Clinton & Gore Working the Holiday?
By Denise Best | Related entries in In The NewsLooks like yesterday wasn’t really Martin Luther King Day, instead it was bash Bush and the Republicans Day …
First there was Hillary …
Sounding a little like a preacher, a fired-up Sen. Hillary Clinton lambasted the Bush administration and the Republican-controlled Congress during a Martin Luther King Jr. Day event, predicting the presidency “will go down in history as one of the worst” and saying the House of Representatives is run like a “plantation” where dissenting voices are squelched.

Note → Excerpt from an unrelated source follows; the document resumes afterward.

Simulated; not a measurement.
{"formula": "HfV2Ga4", "space_group": "I4/mmm", "property": "surface energy and work function", "of": {"face": "(1 1 0)", "terminations": ["Ga, with 2 V at 0.48 Å beneath it as cut", "HfGa2, with Ga at 1.79 Å beneath it as cut"]}, "method": {"name": "r²SCAN on a slab", "program": "dft", "known_error": "In our r²SCAN tests on four faces of Fe and Ni, work functions were 0.25 to 1.0 eV too low, and Fe's mean surface energy matched measurement; other magnets' are untested."}, "notes": ["The slab was started in the crystal's magnetic order, and no other was tried at the face.", "The surface stress is rough: in our test on one face of a metal, it went from 0.8 to 1.9 N/m with the mesh and the thickness.", "The moments are sizes, for each element's outermost atoms, however deep those lie. Each is within a sphere whose radius is about 0.4 of its atom's shortest bond, so a change in that bond at the face changes the value by that alone.", "The cut breaks 16.9 Hf–V (3.46 Å), 16.9 V–Ga (2.66 Å), 12.7 Hf–Ga (2.75 to 3.16 Å) and 8.5 Ga–Ga (2.53 Å) bonds per nm², for the two new faces together.", "The slab's two sides differ, so its energy and stress are their means, and any pair of numbers is in the order of the terminations.", "The slab is bare and stoichiometric. A learned potential (PET-OMat) chose its cut and starting positions, from which r²SCAN relaxed it, with its middle held. A reconstruction may have been missed, and no other thickness was tried.", "The values leave out spin–orbit coupling."], "caution": "The crystal's structure or ground state is in some doubt; see the notes after the results.", "structure": {"cell": {"a": 6.421, "c": 5.206}, "sites": [["Hf", "2a", 0, 0, 0], ["V", "4d", 0, 0.5, 0.25], ["Ga", "8h", 0.3031, 0.3031, 0]], "relaxed_in": "r²SCAN", "starting_structure": "a calculated one from the Materials Project", "slab": {"atoms": 42, "thickness_A": 13.6, "surface_cell": {"a": 5.21, "b": 9.08, "gamma": 90.0}}}, "values": {"mean_surface_energy_J_per_m2": 1.83, "work_function_eV": [4.89, 4.06], "mean_tensile_surface_stress_averaged_over_directions_N_per_m": 2.4, "outer_atoms_move_out_from_slab_middle_A": [{"Ga": 0.12}, {"Ga": 0.14, "Hf": -0.13}], "moment_within_spheres_of_topmost_atoms_μB": [{"V": 1.81}, {"V": 1.4}], "their_moment_within_spheres_in_the_crystal_μB": [{"V": 1.38}, {"V": 1.38}]}, "ground_state": {"method": "r²SCAN", "program": "dft", "energy_above_hull_meV_per_atom": 0, "magnetic_order": "antiferromagnetic"}, "notes_on_the_results": {"notes": ["The remaining notes are on the crystal's structure and ground state.", "Only some starts reach its moments, and DFT often gives such a metal moments that the real one lacks, so this one's may not be real."]}, "run_times": {"this_property": ["The learned potential PET-OMat, first guess at the structure, which DFT may not use (14 atoms): 14 s on 4 vCPUs (AMD EPYC).", "The learned potential PET-OMat, screening and relaxations of candidate slabs, 3 runs (at most 96 atoms): from 52 s (1 face) to 3.0 min (9 faces) on 16 vCPUs (AMD EPYC), summing to 5.2 min.", "r²SCAN relaxation in a fixed cell, 3 runs (spin-polarised, cell with vacuum): from 67 s (28 atoms, 42 k-points, 6 steps) to 1.9 min (42 atoms, 28 k-points, 5 steps) on 16 vCPUs (AMD EPYC), summing to 5.0 min.", "r²SCAN single point, 6 runs (spin-polarised): from 49 s (14 atoms, 1,089 k-points) to 2.0 min (42 atoms, 63 k-points, cell with vacuum) on 16 vCPUs (AMD EPYC), summing to 8.8 min.", "Together these used 5.1 vCPU-hours.", "These runs were for 3 cuts of its faces together."]}}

“When you look at the way the House of Representatives has been run, it has been run like a plantation, and you know what I’m talking about,” Clinton, D-N.Y., told the crowd at the Canaan Baptist Church of Christ in Harlem. “It has been run in a way so that nobody with a contrary view has had a chance to present legislation, to make an argument, to be heard.”
Speaking to a group of Hurricane Katrina evacuees in the audience, Clinton offered an apology “on behalf of a government that left you behind, that turned its back on you.” Her remarks were met with thunderous applause.
Then there was Gore …
What I did not see in either of these respective speeches was a depiction of what the Democrats had done in the past or, more importantly, proposed to do differently in the future.
It’s tough to see anything but opportunism and grandstanding in the timing (MLK Day) and tone of those speeches, but I realize there my be other opinions held so …
Do you feel these speeches were appropriate?
This entry was posted on Tuesday, January 17th, 2006 and is filed under In The News. You can follow any responses to this entry through the RSS 2.0 feed. You can leave a response, or trackback from your own site.











January 17th, 2006 at 1:26 pm
instead it was bash Bush and the Republicans Day …
What other day(s), besides MLK day, is it improper to express your views regardng the President and the Republican party?
January 17th, 2006 at 1:45 pm
Blue Neponset,
Gore’s been lying pretty low and Hillary has been relatively quiet, so why pick MLK Day to give those speeches?
January 17th, 2006 at 2:04 pm
It’s pretty simple. It’s a federal holiday. With all federal offices closed, Congress out of session, and all courts in recess, there’s very little news. However, there’s still the same amount of newsprint and airtime to fill. A speech is far more likely to get attention if it’s given on a naturally slow news day. Had it been October, it would have made sense to give a speech on Columbus Day.
January 17th, 2006 at 2:06 pm
so why pick MLK Day to give those speeches?
I don’t know. Why not pick MLK day to give those speeches?
January 17th, 2006 at 2:23 pm
“so why pick MLK Day to give those speeches?”
Umm, I’m just going to go out on a limb (and I’m sure those of you who track polls and “people’s feelings” can support me on this) but I don’t think that a lot of black people like G.W.. I mean sure, there are a hand full of Thomas Sowell’s and Armstrongs, exc., (and certainly many blacks in the military) but as a general proposition…blacks are overwhelmingly Democrat.
So MLK day is the perfect day to attack Bush. It is a day when Republicans tip-toe around and try not to offend people by their mere existence. It is a free day to bash them over the head, because any response will be twisted into an attack against “the Dream” and MLK.
Just a theory, could be wrong.
January 17th, 2006 at 2:23 pm
To your point about not offering anything for the future, please…make a logic leap with me here. If Hillary and Gore are talking about stuff that Bush isn’t doing right, then that suggests they will, meaning letting dissenting voices into the conversation and respecting existing FISA laws.
What’s more important, I think, is that Gore and Bob Barr (a Republican) were joining forces to talk about this now. That shows some centrist unity on this issue, does it not?
As far as MLK day…well…that’s just the reality of politics. They’re going to choose symbolic days to talk about this stuff. I don’t begrudge either side too much on these decisions because, in the end, it’s all about getting the most ears listening to your views.